Answer these questions from the revenue report below, marking your answers 1., 2. and 3.
1. What were transportation and terminals revenues for the year ended December 31, 2002?
2. In what month and year was the Gibson marine terminal facility acquired?
3. By what dollar amount and percentage did ammonia pipeline system revenues decrease?
::: Given passage :::
Volume shipped (tons in thousands)

     763      712

 

Transportation and terminals revenues for the year ended December 31, 2002 were $363.7 million compared to $339.4 million for the year ended December 31, 2001, an increase of $24.3 million, or 7%. This increase was the result of:

 

 

an increase in petroleum products pipeline system revenues of $17.6 million, or 7%. Transportation revenues increased between periods due to higher weighted-average tariffs that more than offset slightly lower shipments. The tariffs were higher due to a mid-year rate increase and our customers’ transporting

 

37


 

products longer distances. These longer hauls resulted primarily from supply shifts within our pipeline system during the latter part of 2002 caused by temporary reductions of refinery production on our system. Further, increased rates for data services as well as higher ethanol loading and storage volumes resulted in additional revenue;

 

  an increase in petroleum products terminals revenues of $8.1 million, or 12%, primarily due to the acquisitions of our Gibson marine terminal facility in October 2001 and two Little Rock inland terminals in June 2001. An improved marketing environment resulted in higher utilization and rates at our Gulf Coast facilities, further increasing revenues during 2002; and

 

  a decrease in ammonia pipeline system revenues of $1.4 million, or 10%, primarily due to a throughput deficiency billing in the prior year that resulted from a shipper’s inability to meet its minimum annual throughput commitment for the contract year ended June 2001. In addition, revenue also declined due to significantly reduced volumes from one of our shippers following its filing for Chapter 11 bankruptcy during May 2002. Partially offsetting these decreases was a higher weighted-average tariff in 2002.
::: Given information :::
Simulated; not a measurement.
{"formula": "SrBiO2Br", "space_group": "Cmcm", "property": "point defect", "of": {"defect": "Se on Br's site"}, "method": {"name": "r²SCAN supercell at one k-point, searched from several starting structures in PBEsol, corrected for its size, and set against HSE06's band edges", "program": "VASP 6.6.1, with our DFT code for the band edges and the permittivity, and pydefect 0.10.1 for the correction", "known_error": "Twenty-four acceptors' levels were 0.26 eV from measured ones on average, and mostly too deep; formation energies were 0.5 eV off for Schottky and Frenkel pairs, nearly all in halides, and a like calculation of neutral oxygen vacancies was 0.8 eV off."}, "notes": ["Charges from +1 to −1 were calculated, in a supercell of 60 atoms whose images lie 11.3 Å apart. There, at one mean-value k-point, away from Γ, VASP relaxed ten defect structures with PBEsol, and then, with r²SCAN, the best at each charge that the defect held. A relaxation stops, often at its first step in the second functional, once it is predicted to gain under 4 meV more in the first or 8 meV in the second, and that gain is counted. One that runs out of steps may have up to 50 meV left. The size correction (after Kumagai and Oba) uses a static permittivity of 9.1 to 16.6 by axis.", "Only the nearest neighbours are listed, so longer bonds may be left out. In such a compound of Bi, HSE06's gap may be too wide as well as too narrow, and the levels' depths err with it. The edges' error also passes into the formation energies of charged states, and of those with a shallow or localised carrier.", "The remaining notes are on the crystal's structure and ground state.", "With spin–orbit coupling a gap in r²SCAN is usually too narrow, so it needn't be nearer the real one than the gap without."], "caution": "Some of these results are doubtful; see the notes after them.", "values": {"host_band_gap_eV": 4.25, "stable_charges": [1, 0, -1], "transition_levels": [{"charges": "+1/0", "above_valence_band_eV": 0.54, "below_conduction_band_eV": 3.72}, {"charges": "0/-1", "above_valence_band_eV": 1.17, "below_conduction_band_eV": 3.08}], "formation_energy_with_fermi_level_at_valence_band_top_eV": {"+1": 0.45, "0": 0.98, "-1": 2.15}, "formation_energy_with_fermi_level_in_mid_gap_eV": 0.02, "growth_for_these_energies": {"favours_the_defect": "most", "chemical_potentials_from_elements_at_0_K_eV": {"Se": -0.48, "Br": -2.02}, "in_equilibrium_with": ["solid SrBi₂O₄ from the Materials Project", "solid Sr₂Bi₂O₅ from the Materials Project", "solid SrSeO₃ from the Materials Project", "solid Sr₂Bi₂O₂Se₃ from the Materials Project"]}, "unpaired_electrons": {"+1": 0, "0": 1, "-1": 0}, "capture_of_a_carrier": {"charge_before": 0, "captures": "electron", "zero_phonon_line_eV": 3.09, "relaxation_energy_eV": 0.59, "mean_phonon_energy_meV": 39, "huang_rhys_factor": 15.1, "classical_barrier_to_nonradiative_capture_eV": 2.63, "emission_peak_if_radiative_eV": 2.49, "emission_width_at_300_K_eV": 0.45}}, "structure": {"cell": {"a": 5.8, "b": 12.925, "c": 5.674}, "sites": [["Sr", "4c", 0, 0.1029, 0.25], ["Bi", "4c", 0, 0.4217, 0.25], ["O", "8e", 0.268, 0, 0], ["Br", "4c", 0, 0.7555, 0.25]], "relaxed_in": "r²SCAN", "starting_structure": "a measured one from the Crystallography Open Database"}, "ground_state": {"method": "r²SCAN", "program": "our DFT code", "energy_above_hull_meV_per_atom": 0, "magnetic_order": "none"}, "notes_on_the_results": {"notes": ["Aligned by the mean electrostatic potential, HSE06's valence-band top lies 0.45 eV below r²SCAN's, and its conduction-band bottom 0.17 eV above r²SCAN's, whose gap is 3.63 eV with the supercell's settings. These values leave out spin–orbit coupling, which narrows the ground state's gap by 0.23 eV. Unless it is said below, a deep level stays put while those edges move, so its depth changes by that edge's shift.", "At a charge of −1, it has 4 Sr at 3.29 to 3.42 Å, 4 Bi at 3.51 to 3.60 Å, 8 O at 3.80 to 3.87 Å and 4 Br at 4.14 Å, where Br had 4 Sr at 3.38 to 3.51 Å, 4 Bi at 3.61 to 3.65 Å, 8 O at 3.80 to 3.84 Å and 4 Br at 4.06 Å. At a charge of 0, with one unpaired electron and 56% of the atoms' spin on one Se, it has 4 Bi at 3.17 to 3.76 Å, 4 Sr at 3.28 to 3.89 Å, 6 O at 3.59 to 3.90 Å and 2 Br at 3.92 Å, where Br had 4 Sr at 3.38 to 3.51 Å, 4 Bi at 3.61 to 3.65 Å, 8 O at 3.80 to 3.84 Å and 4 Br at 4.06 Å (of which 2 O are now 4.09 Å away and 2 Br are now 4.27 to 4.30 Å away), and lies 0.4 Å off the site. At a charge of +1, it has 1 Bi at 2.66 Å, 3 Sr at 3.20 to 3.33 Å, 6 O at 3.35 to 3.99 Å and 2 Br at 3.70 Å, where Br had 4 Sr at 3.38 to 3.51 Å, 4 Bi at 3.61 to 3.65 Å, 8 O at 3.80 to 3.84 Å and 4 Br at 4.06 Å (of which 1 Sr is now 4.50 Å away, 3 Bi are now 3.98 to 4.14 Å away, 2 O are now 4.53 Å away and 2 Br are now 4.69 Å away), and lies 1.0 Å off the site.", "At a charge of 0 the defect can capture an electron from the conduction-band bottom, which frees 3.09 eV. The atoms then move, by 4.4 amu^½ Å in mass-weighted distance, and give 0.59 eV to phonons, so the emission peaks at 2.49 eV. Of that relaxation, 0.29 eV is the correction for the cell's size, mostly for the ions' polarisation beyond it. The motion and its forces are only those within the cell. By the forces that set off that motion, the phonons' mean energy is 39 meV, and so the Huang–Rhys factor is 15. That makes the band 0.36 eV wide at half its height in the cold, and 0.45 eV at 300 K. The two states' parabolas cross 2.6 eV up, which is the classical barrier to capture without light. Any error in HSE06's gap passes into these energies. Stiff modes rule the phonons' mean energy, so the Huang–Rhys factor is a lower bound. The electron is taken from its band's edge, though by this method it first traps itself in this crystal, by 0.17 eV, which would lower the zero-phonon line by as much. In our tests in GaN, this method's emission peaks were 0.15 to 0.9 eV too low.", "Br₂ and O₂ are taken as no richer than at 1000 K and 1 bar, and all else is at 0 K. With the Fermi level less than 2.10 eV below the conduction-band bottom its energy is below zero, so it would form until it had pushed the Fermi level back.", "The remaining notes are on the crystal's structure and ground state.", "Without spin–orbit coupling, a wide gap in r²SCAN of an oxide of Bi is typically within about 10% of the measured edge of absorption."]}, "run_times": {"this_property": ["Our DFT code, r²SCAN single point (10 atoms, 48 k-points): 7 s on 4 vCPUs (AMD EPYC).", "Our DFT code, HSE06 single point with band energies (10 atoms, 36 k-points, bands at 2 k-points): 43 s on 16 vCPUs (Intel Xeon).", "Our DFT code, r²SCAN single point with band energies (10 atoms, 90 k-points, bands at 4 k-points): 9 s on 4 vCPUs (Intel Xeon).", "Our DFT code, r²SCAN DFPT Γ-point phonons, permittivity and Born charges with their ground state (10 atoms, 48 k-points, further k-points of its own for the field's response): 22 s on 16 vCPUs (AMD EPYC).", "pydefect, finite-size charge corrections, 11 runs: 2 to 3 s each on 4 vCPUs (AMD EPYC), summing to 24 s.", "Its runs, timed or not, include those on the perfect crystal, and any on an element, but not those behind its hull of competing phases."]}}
:::
Answer to the exercise:
1. Transportation and terminals revenues were $363.7 million.
2. The Gibson marine terminal facility was acquired in October 2001.
3. Ammonia pipeline system revenues decreased by $1.4 million, or 10%.